Our hearts grow tender with childhood memories and love of kindred, and we are better throughout the year for having, in spirit, become a child again at Christmas-time.
Laura Ingalls Wilder

I think anyone who is undecided about whether or not to have children should spend the holidays with one. Even if it did not convince them to run off and spawn, I think it would help them to see a little bit of why parents put up with all the various bodily fluids and countless tantrums and sleepless nights.
Christmas is a wonderful example of the absolute, unadulterated joy and beauty that having a child brings into your life.

When I was around 17, Christmas began to lose a little of its magic. The rituals and traditions started to lack in their general coziness and appeal. I did not know why and I did not like it. I still wanted to love Christmas. I still wanted to go to bed with butterflies in my tummy. I still wanted the month of December to inch by, to wake up at the crack of dawn on Christmas morning and chase my parents into the living room, to have the same sense of wonder and awe at the entire idea of the holiday. I still wanted to be a little girl.
But I wasn’t.
I would go through the motions, trying my best to be enthusiastic, wanting so desperately to feel even the tiniest fraction of what I had felt just the year before… and every year before that. Really, Christmas was still nice. My parents have always done a wonderful job of creating lovely holidays for our little family and those years, which I jokingly refer to as “The Lost Years” were just as sweet as the years before. It just wasn’t the same.
I have always hated growing up.
Then we had Liam…

Seriously? Our first Christmas as parents sucked. It totally blew. After our plans for Liam to come home from the NICU were unceremoniously shattered, Ryan and I opted out of all family gatherings and had Christmas dinner at a local pub, trying to pretend that our hearts were not completely broken while simultaneously wallowing. That is not exactly an easy thing to do, folks..but we definitely mastered it that year.
The next year was a little better. We had our boy home and I was oh, so grateful for his sweet presence. However, our family went through some personal and traumatic events leading up to the holidays and it left us all a bit delicate and shaken. We tried though. We really did try. It will forever be held in my mind as a bittersweet Christmas.
But this year…
this year… rocked my face off.



We went shopping, to festivals and to parades. We created and baked and listened to Christmas music nonstop. Liam Eliot learned about Christmas trees and baby Jesus and ornaments and Santa Claus and stockings and snowmen (although we were slightly disappointed by the lack of snow). We strung our house with lights. We followed old traditions, picked up a few new ones and delighted in the entire season.
And when Christmas weekend finally arrived…
I went to bed with butterflies in my tummy again.
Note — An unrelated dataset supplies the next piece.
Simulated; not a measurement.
{"material": "Pca2₁ HfO₂(100) on P6₃mc CdS(11-20)", "family": "junctions of semiconductors and insulators", "design": {"substrate": "CdS", "film": "HfO2 Pca2_1", "fit": 1}, "method": "One abrupt interface between two stoichiometric slabs in vacuum, at 0 K, with the film strained to the substrate. Indices are on the axes of each space group's standard setting. Each crystal was relaxed beforehand in r²SCAN+rVV10 in VASP. The learned potential PET-MAD ranked its faces and endings, and with D3 chose the arrangement, and but for magnetic metals and some other magnets set the film's thinning and inner displacements and each slab's far face, which DFT holds as they are. r²SCAN+rVV10 in our DFT code (PAW, 480 eV, dipole correction) relaxed up to 6 Å on each side of the interface, and the same atoms of each slab alone, for up to three pairs of endings. The values are those of the pair with the highest work of separation less the cost of its two cuts, which is the potential's less what the bare slabs gain in DFT. Band edges are those of the unstrained bulk crystals in HSE06, plus any spin–orbit shift from r²SCAN in VASP, lined up by the atoms' potentials in each slab's middle, and followed to the interface along any field there.", "check_against_measurements": {"summary": "The valence offsets were compared with published measurements on 103 pairs, whatever face was measured, and the conduction offsets on 40, many of them derived from measured gaps. They were 0.91 and 0.93 eV off (root mean square). Half of the valence offsets were within 0.38 eV, but 19 missed by over 1 eV, and the worst by 3.9 eV. Sorted afterwards, those with a face that is said to be made neutral by a partly filled plane, or with a warning of a field, did no better than predicting no change, and those with a gap of over 6 eV were about 1.2 eV off. The work and the dipole are unchecked. About a fifth of the library was added after this comparison: most of its magnets, ordered alloys and semimetals, every crystal of over 24 atoms, and those with Pr, Nd or a noble gas.", "properties": {"valence offset": {"bar": "missed, with a mean error in a change of 0.92 eV, against a bar of 0.35 and 1.76 for predicting no change", "least_change_taken_as_resolved": "0.95 eV"}, "conduction offset": {"bar": "missed, with a mean error in a change of 0.70 eV, against a bar of 0.35 and 1.42 for predicting no change", "least_change_taken_as_resolved": "0.95 eV"}}}, "warnings": ["Nothing tests how far the two crystals would react in time, or whether this interface could be grown. Other faces, endings or oxygen contents can give very different values."], "caution": "Some of these results are doubtful; see the notes after them.", "substrate": {"formula": "CdS", "space_group": "P6_3mc", "lattice_lengths_A": [4.149, 4.149, 6.761], "face": "(11-20)", "cells_in_the_ending": 1, "outer_planes_before_relaxing": "Cd₂S₂, Cd₂S₂ at 2.1 Å", "on_the_relaxed_bare_face": "each element's outermost atom lies at a depth of 0.0 Å for S and 0.6 Å for Cd", "hse06_gap_eV": 2.19, "r2scan_rvv10_gap_without_spin_orbit_coupling_eV": 1.59, "spin_orbit_coupling_included": true, "bare_ionisation_energy_eV": 6.67, "bare_electron_affinity_eV": 4.48}, "film": {"formula": "HfO2", "space_group": "Pca2_1", "lattice_lengths_A": [5.223, 5.015, 5.037], "face": "(100)", "cells_in_the_ending": 1, "outer_planes_before_relaxing": "O, O at 0.5 Å, Hf at 1.1 Å, Hf at 1.4 Å (the cut goes through a plane of O₂, and leaves it partly filled, with O)", "on_the_relaxed_bare_face": "each element's outermost atom lies at a depth of 0.0 Å for O and 0.8 Å for Hf", "note": "The lattice lengths are the unstrained crystal's, and the bare levels the strained film's.", "hse06_gap_eV": 6.04, "r2scan_rvv10_gap_without_spin_orbit_coupling_eV": 4.95, "spin_orbit_coupling_included": true, "bare_ionisation_energy_eV": 7.91, "bare_electron_affinity_eV": 1.87}, "fit": "2 cells of HfO₂(100) on 1 of CdS(11-20), with [01-1] along [0001], in 48.6 Å² and 120 atoms; the film is strained by +1.1% and −4.9% in the plane and +1.7% along its normal", "values": {"valence_offset_eV": -1.76, "conduction_offset_eV": 2.09, "work_of_separation_J_per_m2": 0.51, "shortest_distance_across_A": 2.27, "interface_dipole_eV": -0.52, "alignment": "straddling (type I), with the lower conduction edge in CdS and the higher valence edge in CdS"}, "standard_errors": {}, "definitions": {"valence_offset_eV": "The film's valence edge less the substrate's.", "conduction_offset_eV": "The film's conduction edge less the substrate's.", "work_of_separation_J_per_m2": "The energy to part the interface into two relaxed slabs, with the film still strained.", "shortest_distance_across_A": "The shortest distance between an atom of the substrate and one of the film.", "interface_dipole_eV": "How far joining raises the film's levels against the substrate's, from where a common vacuum level puts them."}, "search": ["the learned potential PET-MAD, with D3's dispersion, relaxed 32 placings, and has a work of separation of 0.54 J/m² for this one", "CdS ends, before relaxing and in one cell of its face, in Cd₂S₂, Cd₂S₂ at 2.1 Å", "HfO₂ ends, before relaxing and in one cell of its face, in O, O at 0.5 Å, Hf at 1.1 Å, Hf at 1.4 Å (the cut goes through a plane of O₂, and leaves it partly filled, with O)"], "other_endings": [], "bonding": "shortest distance across 2.27 Å (O–Cd, the film's atom first); contacts within 1.17 times their covalent radii and 0.7 Å of both atoms' shortest: O–Cd 4.1 per nm² at 2.27–2.29 Å, Hf–S 4.1 per nm² at 2.70–2.72 Å", "structure": {"cell_A": [[6.761, 0.0, 0.0], [0.0, 7.187, 0.0], [0.0, 0.0, 50.4]], "symbols": "Cd Cd S S Cd Cd S S Cd Cd S S Cd Cd S S Cd Cd S S Cd Cd S S Cd Cd S S Cd Cd S S Cd Cd S S O O Hf Hf O O O O Hf Hf O O O O Hf Hf O O O O Hf Hf O O O O Hf Hf O O O O Hf Hf O O O O Hf Hf O O O O Hf Hf O O O O Hf Hf O O O O Hf Hf O O O O Hf Hf O O O O Hf Hf O O O O Hf Hf O O O O Hf Hf O O", "substrate_atoms": 36, "positions_from_the_learned_potential_A": [[6.43, 4.38, 7.36], [3.05, 2.8, 7.36], [4.12, 4.92, 6.75], [0.74, 2.27, 6.74], [6.75, 1.17, 8.87], [3.37, 6.02, 8.87], [4.19, 1.24, 8.97], [0.81, 5.95, 8.97], [6.74, 4.77, 11.06], [3.36, 2.42, 11.06], [4.19, 4.81, 10.99], [0.81, 2.37, 10.99], [0.0, 1.2, 13.08], [3.38, 5.99, 13.08], [4.22, 1.2, 13.08], [0.84, 5.99, 13.08], [0.0, 4.79, 15.16], [3.38, 2.4, 15.16], [4.22, 4.79, 15.16], [0.84, 2.4, 15.16], [0.0, 1.2, 17.23], [3.38, 5.99, 17.23], [4.22, 1.2, 17.23], [0.84, 5.99, 17.23], [0.02, 4.73, 19.28], [3.4, 2.45, 19.29], [4.24, 4.84, 19.31], [0.85, 2.34, 19.31], [6.75, 1.0, 21.31], [3.41, 6.17, 21.33], [4.24, 1.35, 21.41], [0.89, 5.85, 21.38], [6.76, 4.45, 23.29], [3.32, 2.77, 23.3], [4.33, 5.08, 23.39], [0.9, 2.1, 23.34], [5.36, 5.39, 43.66], [5.42, 1.97, 43.53], [3.65, 1.88, 42.64], [0.34, 1.85, 42.51], [4.02, 0.12, 41.82], [3.71, 3.59, 41.55], [2.05, 1.76, 41.01], [5.73, 1.97, 40.7], [5.37, 7.18, 40.1], [5.29, 3.72, 39.77], [3.77, 0.68, 39.15], [0.1, 0.19, 38.73], [5.17, 5.59, 38.45], [5.48, 2.54, 37.96], [3.58, 1.91, 37.41], [0.3, 1.76, 37.05], [4.25, 0.19, 36.56], [3.77, 3.49, 36.02], [2.08, 1.7, 35.82], [5.94, 1.99, 35.27], [5.37, 7.15, 34.78], [5.27, 3.71, 34.42], [3.79, 0.74, 33.87], [0.08, 0.19, 33.34], [5.16, 5.58, 33.19], [5.48, 2.54, 32.66], [3.58, 1.91, 32.1], [0.3, 1.76, 31.74], [4.25, 0.19, 31.25], [3.77, 3.51, 30.78], [2.07, 1.7, 30.36], [5.91, 1.99, 29.94], [5.38, 0.03, 29.52], [5.3, 3.67, 29.0], [3.8, 0.49, 28.42], [0.1, 6.95, 28.24], [5.07, 5.23, 27.33], [5.59, 2.24, 27.14], [3.68, 1.76, 26.69], [0.37, 1.9, 25.97], [3.73, 0.17, 25.52], [3.32, 3.35, 25.51], [1.98, 1.8, 43.66], [2.04, 5.57, 43.53], [0.27, 5.47, 42.64], [3.72, 5.45, 42.51], [0.64, 3.72, 41.82], [0.33, 7.19, 41.55], [5.43, 5.35, 41.01], [2.35, 5.57, 40.7], [1.99, 3.59, 40.1], [1.91, 0.12, 39.77], [0.39, 4.28, 39.15], [3.48, 3.79, 38.73], [1.79, 1.99, 38.45], [2.1, 6.13, 37.96], [0.2, 5.51, 37.41], [3.69, 5.35, 37.05], [0.87, 3.78, 36.56], [0.39, 7.09, 36.02], [5.46, 5.29, 35.82], [2.56, 5.58, 35.27], [1.99, 3.56, 34.78], [1.89, 0.12, 34.42], [0.4, 4.33, 33.87], [3.47, 3.78, 33.34], [1.78, 1.99, 33.19], [2.1, 6.13, 32.66], [0.2, 5.51, 32.1], [3.69, 5.35, 31.74], [0.87, 3.78, 31.25], [0.4, 7.11, 30.79], [5.45, 5.29, 30.36], [2.53, 5.57, 29.95], [2.0, 3.62, 29.47], [1.9, 0.07, 29.04], [0.42, 4.11, 28.38], [3.51, 3.33, 28.21], [1.71, 1.62, 27.39], [2.18, 5.81, 27.21], [0.24, 5.57, 26.67], [3.65, 5.4, 25.99], [0.32, 3.98, 25.48], [0.09, 7.17, 25.5]], "relaxed_positions_A": [[6.43, 4.38, 7.36], [3.05, 2.8, 7.36], [4.12, 4.92, 6.75], [0.74, 2.27, 6.74], [6.75, 1.17, 8.87], [3.37, 6.02, 8.87], [4.19, 1.24, 8.97], [0.81, 5.95, 8.97], [6.74, 4.77, 11.06], [3.36, 2.42, 11.06], [4.19, 4.81, 10.99], [0.81, 2.37, 10.99], [0.0, 1.2, 13.08], [3.38, 5.99, 13.08], [4.22, 1.2, 13.08], [0.84, 5.99, 13.08], [0.0, 4.79, 15.16], [3.38, 2.4, 15.16], [4.22, 4.79, 15.16], [0.84, 2.4, 15.16], [0.0, 1.2, 17.23], [3.38, 5.99, 17.23], [4.22, 1.2, 17.23], [0.84, 5.99, 17.23], [0.01, 4.72, 19.27], [3.39, 2.46, 19.28], [4.24, 4.85, 19.32], [0.85, 2.34, 19.31], [6.74, 1.0, 21.3], [3.4, 6.18, 21.33], [4.24, 1.36, 21.4], [0.89, 5.84, 21.37], [6.76, 4.45, 23.29], [3.31, 2.79, 23.29], [4.32, 5.1, 23.4], [0.9, 2.1, 23.34], [5.36, 5.38, 43.66], [5.42, 1.96, 43.53], [3.65, 1.86, 42.64], [0.34, 1.84, 42.51], [4.02, 0.11, 41.82], [3.71, 3.58, 41.56], [2.05, 1.75, 41.02], [5.73, 1.96, 40.71], [5.37, 7.17, 40.1], [5.29, 3.71, 39.77], [3.77, 0.67, 39.15], [0.1, 0.18, 38.73], [5.17, 5.58, 38.45], [5.48, 2.53, 37.97], [3.58, 1.9, 37.41], [0.3, 1.75, 37.06], [4.25, 0.18, 36.56], [3.77, 3.48, 36.02], [2.08, 1.68, 35.82], [5.94, 1.98, 35.28], [5.37, 7.14, 34.78], [5.27, 3.7, 34.42], [3.79, 0.73, 33.87], [0.08, 0.18, 33.34], [5.16, 5.57, 33.19], [5.48, 2.53, 32.66], [3.58, 1.9, 32.1], [0.3, 1.75, 31.75], [4.25, 0.18, 31.25], [3.78, 3.5, 30.79], [2.07, 1.69, 30.38], [5.92, 1.97, 29.94], [5.38, 0.01, 29.52], [5.31, 3.65, 29.01], [3.81, 0.51, 28.44], [0.11, 6.97, 28.26], [5.06, 5.26, 27.35], [5.6, 2.24, 27.14], [3.68, 1.75, 26.7], [0.38, 1.93, 25.98], [3.73, 0.14, 25.55], [3.3, 3.32, 25.51], [1.98, 1.79, 43.66], [2.04, 5.55, 43.53], [0.27, 5.46, 42.64], [3.72, 5.43, 42.51], [0.64, 3.7, 41.82], [0.33, 7.17, 41.56], [5.43, 5.34, 41.02], [2.35, 5.56, 40.71], [1.99, 3.58, 40.1], [1.91, 0.11, 39.77], [0.39, 4.27, 39.15], [3.48, 3.78, 38.73], [1.79, 1.98, 38.45], [2.1, 6.12, 37.97], [0.2, 5.5, 37.41], [3.69, 5.34, 37.06], [0.87, 3.77, 36.56], [0.39, 7.07, 36.02], [5.46, 5.28, 35.82], [2.56, 5.57, 35.28], [1.99, 3.54, 34.78], [1.89, 0.11, 34.42], [0.4, 4.32, 33.87], [3.47, 3.77, 33.34], [1.78, 1.97, 33.19], [2.1, 6.12, 32.66], [0.2, 5.5, 32.1], [3.69, 5.34, 31.75], [0.87, 3.77, 31.25], [0.41, 7.1, 30.8], [5.45, 5.28, 30.37], [2.53, 5.55, 29.95], [2.01, 3.6, 29.46], [1.91, 0.06, 29.05], [0.42, 4.13, 28.39], [3.52, 3.34, 28.2], [1.72, 1.64, 27.41], [2.17, 5.8, 27.23], [0.23, 5.6, 26.67], [3.64, 5.38, 26.01], [0.33, 4.01, 25.48], [0.1, 7.2, 25.52]], "largest_force_eV_per_A": 0.038}, "notes_on_the_results": {"warnings": ["HfO₂'s bare levels, and so the dipole, are those of its partly filled plane, and may be far from a real surface's. So may the line-up, where the crystals hardly bond.", "Alone, the slab of HfO₂ has rearranged, moving an atom of O by 1.4 Å. Its bare levels are that slab's, and the work is measured against it."]}, "run_times": ["structure search with the learned potential PET-MAD and D3 (120 atoms): 289 s on 16 vCPUs (AMD EPYC).", "r²SCAN+rVV10 potentials and edges of a bulk crystal in our DFT code, 2 runs (4 to 12 atoms): 5 to 10 s each on 16 vCPUs (Intel Xeon).", "HSE06 band edges of a bulk crystal in our DFT code, 2 runs (4 to 12 atoms): 11 to 23 s each on 16 vCPUs (AMD EPYC, Intel Xeon).", "r²SCAN+rVV10 relaxation of a slab in our DFT code, 3 runs (36 to 120 atoms): 19 to 260 s each on 16 vCPUs (AMD EPYC).", "r²SCAN+rVV10 single point of a slab in our DFT code, 3 runs (36 to 120 atoms): 22 to 152 s each on 16 vCPUs (AMD EPYC)."]}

eV (30%) on average. An apparent activation energy of sticking is only a rough measure of the saddle's energy from the gas. RPBE has no dispersion term, so can put a state that dispersion binds, as it does a large adsorbed molecule, far too high. The methods' agreement is therefore also counted without it."}], "members": [{"member": "Si", "r²SCAN+rVV10": 0.18, "HSE06-D3(BJ)": 0.14, "rev-vdW-DF2": 0.19, "RPBE": 0.27, "ωB97M-V on a cluster": 0.2}, {"member": "Si₀.₂₅Ge₀.₇₅", "note": "Its own record lists a doubt.", "r²SCAN+rVV10": 0.23, "HSE06-D3(BJ)": 0.22, "rev-vdW-DF2": 0.26, "RPBE": 0.16, "ωB97M-V on a cluster": 0.28}, {"member": "Si₀.₅Ge₀.₅", "r²SCAN+rVV10": 0.25, "HSE06-D3(BJ)": 0.24, "rev-vdW-DF2": 0.28, "RPBE": 0.2, "ωB97M-V": 0.28}, {"member": "Si₀.₇₅Ge₀.₂₅", "r²SCAN+rVV10": 0.19, "HSE06-D3(BJ)": 0.15, "rev-vdW-DF2": 0.21, "RPBE": 0.3, "ωB97M-V": 0.21}], "agreement": {"margin": 0.03, "all methods but RPBE and ωB97M-V on a cluster": {"on_each_member's_sign": {"agree": 4, "disagree": 0}, "on_each_pair's_order": {"agree": 4, "disagree": 0, "too_close_to_tell": 2}}, "all methods": {"on_each_member's_sign": {"agree": 4, "disagree": 0}, "on_each_pair's_order": {"agree": 0, "disagree": 4, "too_close_to_tell": 2}}, "HSE06-D3(BJ) against r²SCAN+rVV10": {"on_each_member's_sign": {"agree": 4, "disagree": 0}, "on_each_pair's_order": {"agree": 4, "disagree": 0, "too_close_to_tell": 2}, "mean_difference": -0.025, "mean_absolute_difference_as_percent_of_the_mean_size": 11.8, "mean_absolute_difference_in_changes_between_members_as_percent_of_their_mean_size": 48.0}, "rev-vdW-DF2 against r²SCAN+rVV10": {"on_each_member's_sign": {"agree": 4, "disagree": 0}, "on_each_pair's_order": {"agree": 4, "disagree": 0, "too_close_to_tell": 2}, "mean_difference": 0.0225, "mean_absolute_difference_as_percent_of_the_mean_size": 10.6, "mean_absolute_difference_in_changes_between_members_as_percent_of_their_mean_size": 28.0}, "ωB97M-V against r²SCAN+rVV10": {"on_each_member's_sign": {"agree": 2, "disagree": 0}, "on_each_pair's_order": {"agree": 1, "disagree": 0}, "mean_difference": 0.025, "mean_absolute_difference_as_percent_of_the_mean_size": 11.4, "mean_absolute_difference_in_changes_between_members_as_percent_of_their_mean_size": 16.7}, "RPBE against r²SCAN+rVV10": {"on_each_member's_sign": {"agree": 4, "disagree": 0}, "on_each_pair's_order": {"agree": 0, "disagree": 4, "too_close_to_tell": 2}, "mean_difference": 0.02, "mean_absolute_difference_as_percent_of_the_mean_size": 37.6, "mean_absolute_difference_in_changes_between_members_as_percent_of_their_mean_size": 272.0}, "ωB97M-V on a cluster against r²SCAN+rVV10": {"on_each_member's_sign": {"agree": 2, "disagree": 0}, "on_each_pair's_order": {"agree": 1, "disagree": 0}, "mean_difference": 0.035, "mean_absolute_difference_as_percent_of_the_mean_size": 17.1, "mean_absolute_difference_in_changes_between_members_as_percent_of_their_mean_size": 60.0}}}, {"quantity": "the largest rise on the whole way from the reactants to the products, any desorption included, in eV", "methods_and_checks": [{"for": ["Si", "Si₀.₂₅Ge₀.₇₅"], "about": "Plane-wave PAW DFT on slabs in the DFT code, with no zero-point terms. A learned potential proposed the structures, r²SCAN+rVV10 converged them, and any other method is a single point on those. This sort of step missed our check against measurements. Against 5 measured activation energies of hydrides' and HCl's sticking on Si(001) and Ge(001), with zero-point terms added and the lowest of our mechanisms for each, r²SCAN+rVV10 was off by 0.35 eV on average (132% of their mean size), and too low in each. On the same structures the error was 0.32 eV (121%) in HSE06-D3(BJ), 0.25 eV (94%) in rev-vdW-DF2, 0.24 eV (88%) in RPBE. Of 4 differences over 0.3 eV between those cases, r²SCAN+rVV10 had the right sign in 4, and was off by 0.14 eV (30%) on average. An apparent activation energy of sticking is only a rough measure of the saddle's energy from the gas. RPBE has no dispersion term, so can put a state that dispersion binds, as it does a large adsorbed molecule, far too high. The methods' agreement is therefore also counted without it. A value “on a cluster” is a hybrid's on the slab, corrected to the named method on a cluster that is cut from it, and so isn't independent of that hybrid's."}, {"for": ["Si₀.₅Ge₀.₅", "Si₀.₇₅Ge₀.₂₅"], "about": "Plane-wave PAW DFT on slabs in the DFT code, with no zero-point terms. A learned potential proposed the structures, r²SCAN+rVV10 converged them, and any other method is a single point on those. This sort of step missed our check against measurements. Against 5 measured activation energies of hydrides' and HCl's sticking on Si(001) and Ge(001), with zero-point terms added and the lowest of our mechanisms for each, r²SCAN+rVV10 was off by 0.35 eV on average (132% of their mean size), and too low in each. On the same structures the error was 0.32 eV (121%) in HSE06-D3(BJ), 0.25 eV (94%) in rev-vdW-DF2, 0.24 eV (88%) in RPBE. Of 4 differences over 0.3 eV between those cases, r²SCAN+rVV10 had the right sign in 4, and was off by 0.14 eV (30%) on average. An apparent activation energy of sticking is only a rough measure of the saddle's energy from the gas. RPBE has no dispersion term, so can put a state that dispersion binds, as it does a large adsorbed molecule, far too high. The methods' agreement is therefore also counted without it."}], "members": [{"member": "Si", "r²SCAN+rVV10": 0.18, "HSE06-D3(BJ)": 0.14, "rev-vdW-DF2": 0.19, "RPBE": 0.43, "ωB97M-V on a cluster": 0.2}, {"member": "Si₀.₂₅Ge₀.₇₅", "note": "Its own record lists a doubt.", "r²SCAN+rVV10": 0.23, "HSE06-D3(BJ)": 0.22, "rev-vdW-DF2": 0.26, "RPBE": 0.49, "ωB97M-V on a cluster": 0.28}, {"member": "Si₀.₅Ge₀.₅", "r²SCAN+rVV10": 0.25, "HSE06-D3(BJ)": 0.24, "rev-vdW-DF2": 0.28, "RPBE": 0.49, "ωB97M-V": 0.28}, {"member": "Si₀.₇₅Ge₀.₂₅", "r²SCAN+rVV10": 0.19, "HSE06-D3(BJ)": 0.15, "rev-vdW-DF2": 0.21, "RPBE": 0.47, "ωB97M-V": 0.21}], "agreement": {"margin": 0.03, "all methods but RPBE and ωB97M-V on a cluster": {"on_each_member's_sign": {"agree": 4, "disagree": 0}, "on_each_pair's_order": {"agree": 4, "disagree": 0, "too_close_to_tell": 2}}, "all methods": {"on_each_member's_sign": {"agree": 4, "disagree": 0}, "on_each_pair's_order": {"agree": 2, "disagree": 0, "too_close_to_tell":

Thanks to some awesome thrift store finds, great online sales and a bit of creativity, Liam had quite a large haul under our tree this year. We always hope to keep our holidays simple, emphasize the joy of giving and focus on family and traditions rather than gifts. However, Lee is 2 this year. It is the perfect age in my opinion: he is old enough to spoil but too little to be spoiled. So, Ryan and I allowed ourselves to go a tad bit crazy… just this once.




It was totally worth it.
We found the drums, blocks, and several other smaller gifts at various thrift stores. The sensory box is Mama-made. The train set was purchased long ago, stashed and forgotten. And the bike?




That beautiful bike was worth every penny. (And, yes.. that is a coffee stain on my boy’s shirt. He enjoys a fresh cup of joe in the morning, okay? Don’t judge.)
I even upheld my promise to make our cinnamon rolls from scratch this year. And they were pretty darn tasty, I must say.

As it will always be, our quiet family morning was followed by family celebration after family celebration. And we loved every minute of it.











My son will never be lacking in family this time of year. His childhood will be filled with fond memories, cozy rituals and lots of love. I am so grateful. And having Mr. L… is like Miracle Grow for my holiday spirit.
The magic, my friends, is back… with a vengeance.

As Lee would say, “Oh. Dere’s da magic.”